Balfour Beatty rose 11% on the news that it has poached the chief executive of defence products company QinetiQ Group to be its own CEO from January 1, 2015, a job that will involve turning the struggling company around after a string of profit warnings, a failed merger attempt from rival Carillion, and the disputed sale of its US project management business. Analysts have been positive over the appointment of new CEO Leo Quinn. Jefferies says he has a good track record as a turnaround specialist. QinetiQ was the worst performer in the FTSE 250, closing down 12%.

The most positive economic news of the day came from the UK Wednesday, where the unemployment rate fell to a six year low of 6.0% in August from 6.2% in July, exceeding expectations for a fall to 6.1%. Average earnings also improved a little faster that expected, rising by 0.9% in August, up from 0.8% in July and beating the expectation for the growth rate to remain unchanged.

A combination of the better UK data and weakness in the US dollar after the poor data across the pond sent the currency pair briefly back above USD1.60, although at the time of the equity market close the pound has weakened again to trade at USD1.5955.

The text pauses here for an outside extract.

its residues can form solids, and its carbon graphite, with no barrier": [0.0072, 0, 0, 0.13, 1.1, 1.8, 2.8], "still_changing_in_the_last_cycle": "50 and 175 to 225 °C", "C left in broken ligands by its first dose": [17, 29, 23, 18, 6.6, 2.0, 1.9], "at_225_°C_where_the_cycles_give_no_growth": {"left_on_each_nm2": {"Si*": 15, "CH3C(CH2)N*": 2.1, "CH3CCH*": 1.3, "C2H2*": 0.72}, "most_limiting_step": "CH3C(CH2)N* → CH3CN* + CH2*, in the dose and purge of SiH3CH3. Its barrier on the bare face is 1.59 eV. Made ten times faster both ways, it raises the growth a few cycles later from 0.046 to 0.13, the most of 33 tried that pile up no residue. Over the last 20 of 200 more cycles the mean growth is 0.074 with that haste, and 0.045 without."}}, "r²SCAN+rVV10": {"outcomes": {"50 °C": "no growth of CoSi2, with solid SiC favoured", "75 to 350 °C": "no growth of CoSi2, with solid C favoured", "375 to 425 °C": "unlimited growth, with solid C favoured", "450 to 500 °C": "self-limited growth, with solid C favoured", "525 to 600 °C": "unlimited growth, with solid C favoured; a dose converts or removes nearly all of the main solid within reach, so the amounts may depend on that assumed depth", "625 to 650 °C": "unlimited growth, with solid C favoured"}, "°C": [100, 150, 200, 250, 300, 350, 400], "Co in a cycle": [0, 0, 0, 0, 0.0086, 0.068, 0.72], "Si in a cycle": [0, 0, 0, 0.024, 0.017, 0.14, 1.4], "Co from the precursor alone, with no sink for its carbon": [0, 0, 0, 0.013, 0.0074, 0.03, 0.23], "Co from the precursor alone, if its residues can form solids, and its carbon graphite, with no barrier": [0, 0, 0, 0.015, 0.015, 1.0, 0.77], "still_changing_in_the_last_cycle": "250 to 325 °C", "C left in broken ligands by its first dose": [15, 14, 13, 12, 8.3, 12, 11], "at_350_°C_where_the_cycles_give_no_growth": {"left_on_each_nm2": {"Si*": 16, "C2H2*": 2.1, "CHCCH*": 1.9, "C2*": 0.099}, "most_limiting_step": "CH3CCH* → CH3CCH(g), in the dose and purge of Co(iPr-amd)2. Its barrier on the bare face is 2.69 eV. Made ten times faster both ways, it raises the growth a few cycles later from 0.068 to 0.59, the most of 28 tried that pile up no residue. Over the last 20 of 200 more cycles the mean growth is 0.44 with that haste, and 0.066 without."}}, "optB88-vdW": {"outcomes": {"50 °C": "no growth of CoSi2, with solid SiC favoured", "75 to 250 °C": "no growth of CoSi2, with solid C favoured", "275 to 325 °C": "unlimited growth, with solid C favoured", "350 to 450 °C": "self-limited growth, with solid Si3N4 favoured", "475 °C": "unlimited growth, with solid Si3N4 favoured", "500 to 650 °C": "unlimited growth, with solid Si3N4 favoured; a dose converts or removes nearly all of the main solid within reach, so the amounts may depend on that assumed depth"}, "°C": [100, 150, 200, 250, 300, 350, 400], "Co in a cycle": [0.0055, 0, 0, 0.082, 1.8, 3.8, 7.8], "Si in a cycle": [0, 0, 0, 0.16, 3.5, 7.6, 16], "Co from the precursor alone, with no sink for its carbon": [0.027, 0.012, 0, 0.012, 0.9, 0.55, 0.044], "Co from the precursor alone, if its residues can form solids, and its carbon graphite, with no barrier": [0.027, 0.012, 0, 0.011, 0.9, 0.55, 0.029], "still_changing_in_the_last_cycle": "50 to 100, 175 and 225 °C", "C left in broken ligands by its first dose": [13, 23, 24, 20, 16, 0.85, 0.35], "at_250_°C_where_the_cycles_give_no_growth": {"left_on_each_nm2": {"Si*": 16, "CH3C(CH2)N*": 3.9, "CH3C(CH3)N*": 0.15, "CH3C(CH)N*": 0.077}, "most_limiting_step": "CH3C(CH2)N* → CH3CN* + CH2*, in the dose and purge of SiH3CH3. Its barrier on the bare face is 1.67 eV. Made ten times faster both ways, it raises the growth a few cycles later from 0.082 to 0.6, the most of 32 tried that pile up no residue. Over the last 20 of 200 more cycles the mean growth is 0.35 with that haste, and 0.073 without."}}, "RPBE": {"outcomes": {"50 to 650 °C": "no growth of CoSi2"}, "°C": [100, 150, 200, 250, 300, 350, 400], "Co in a cycle": [0, 0, 0, 0, 0, 0, 0], "Si in a cycle": [0, 0, 0, 0, 0, 0, 0], "Co from the precursor alone, with no sink for its carbon": [0, 0, 0, 0, 0, 0, 0], "Co from the precursor alone, if its residues can form solids, and its carbon graphite, with no barrier": [0.0, 0.0, 0, 0, 0.0, 0, 0], "still_changing_in_the_last_cycle": "400 to 475 °C", "C left in broken ligands by its first dose": [0, 0, 0, 0, 0, 0, 0], "at_400_°C_where_the_cycles_give_no_growth": {"left_on_each_nm2": {"Si*": 12}, "most_limiting_step": "None was confirmed. Making SiH3CH3* → SiH2CH3* + H* ten times faster both ways raises the growth a few cycles later from 1.1e-05 to 5.2e-05, the most of 21 tried that pile up no residue, but that gain fades. Over the last 20 of 200 more cycles the mean growth is 2.4e-10 with that haste, and 2.3e-06 without. No other step was followed so long."}}, "rev-vdW-DF2, if every adsorbate crowds every other": {"50 to 75 °C": "no growth of CoSi2, with solid SiC favoured", "100 to 275 °C": "no growth of CoSi2, with solid C favoured", "300 to 375 °C": "no growth of CoSi2", "400 to 450 °C": "no growth of CoSi2, with solid Si3N4 favoured", "475 °C": "no growth of CoSi2, with solid Si3N4 favoured; the precursor by itself deposits more if its residues can form Co3C (which is unstable to its elements at 300 °C, and so stands for an impure film)", "500 to 650 °C": "no growth of CoSi2; the precursor by itself deposits more if its residues can form Co3C (which is unstable to its elements at 300 °C, and so stands for an impure film)"}}, "one_simulated_cycle": {"about": "Cycle 20 of rev-vdW-DF2's simulation at 375 °C, on each nm². Only the largest amounts are given.", "doses": [{"dose": "Co(iPr-amd)2", "gases_given_off_less_taken_up": {"H2(g)": 52, "CH3CN(g)": 21, "CH3CCH(g)": 20, "HCN(g)": 14, "Co(iPr-amd)2(g)": -11, "C2H4(g)": 9.9, "CH3CH(CH3)NCCH2(g)": 2.7}, "left_after_its_purge": {"Si*": 9.7, "N*": 3.7, "CHC(CH)N*": 0.87, "C2H2*": 0.5, "CH2C(CH)N*": 0.15, "C2*": 0.14}, "change_in_solids": {"CoSi(s)": 15, "CoSi2(s)": -4.3}}, {"dose": "SiH3CH3", "gases_given_off_less_taken_up": {"H2(g)": 43, "SiH3CH3(g)": -22, "C2H4(g)": 11, "C2H2(g)": 0.77, "CH3CCH(g)": 0.14}, "left_after_its_purge": {"Si*": 16, "N*": 4.3, "CHC(CH)N*": 0.43, "C2*": 0.28, "C2H2*": 0.26}, "change_in_solids": {"CoSi2(s)": 15, "CoSi(s)": -15}}], "atoms_still_piling_up_in_each_cycle": {"N": 0.15, "C": 0.025, "H": 0.016}}, "simulated_window_up_to_400_°C": {"rev-vdW-DF2": "none", "r²SCAN+rVV10": "none", "optB88-vdW": "none", "RPBE": "none", "agreement": "No functional has one.", "rev-vdW-DF2, if every adsorbate crowds every other": "none", "self-limited growth, without the window's other conditions": {"rev-vdW-DF2": "325 to 400 °C", "r²SCAN+rVV10": "none", "optB88-vdW": "350 to 400 °C", "RPBE": "none"}}}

Safe haven demand sent gold up to its highest level in more than a month, peaking at USD1,249.61 per ounce. The firmer price provided support for precious metal miner Fresnillo, which closed up 0.4% after raising its 2014 gold production target to 590,000 ounces.

There may be more volatility still to come Wednesday, with European Central Bank President Mario Draghi due to speak at 1900 BST from an International Monetary Fund event in Washington. The Federal Reserve's Beige Book of economic conditions is also due to be released at the same time.

Looking towards Thursday, eurozone consumer inflation data will be the morning focus, while from the US in the afternoon there is a raft of data including jobless claims and industrial production, as well as a number of speeches from Fed officials.

In the UK corporate calendar Thursday, drinks giant Diageo is due to make an interim management statement, as are Evraz, Mondi, and Man Group, among others. British Sky Broadcasting is due to release first-quarter results.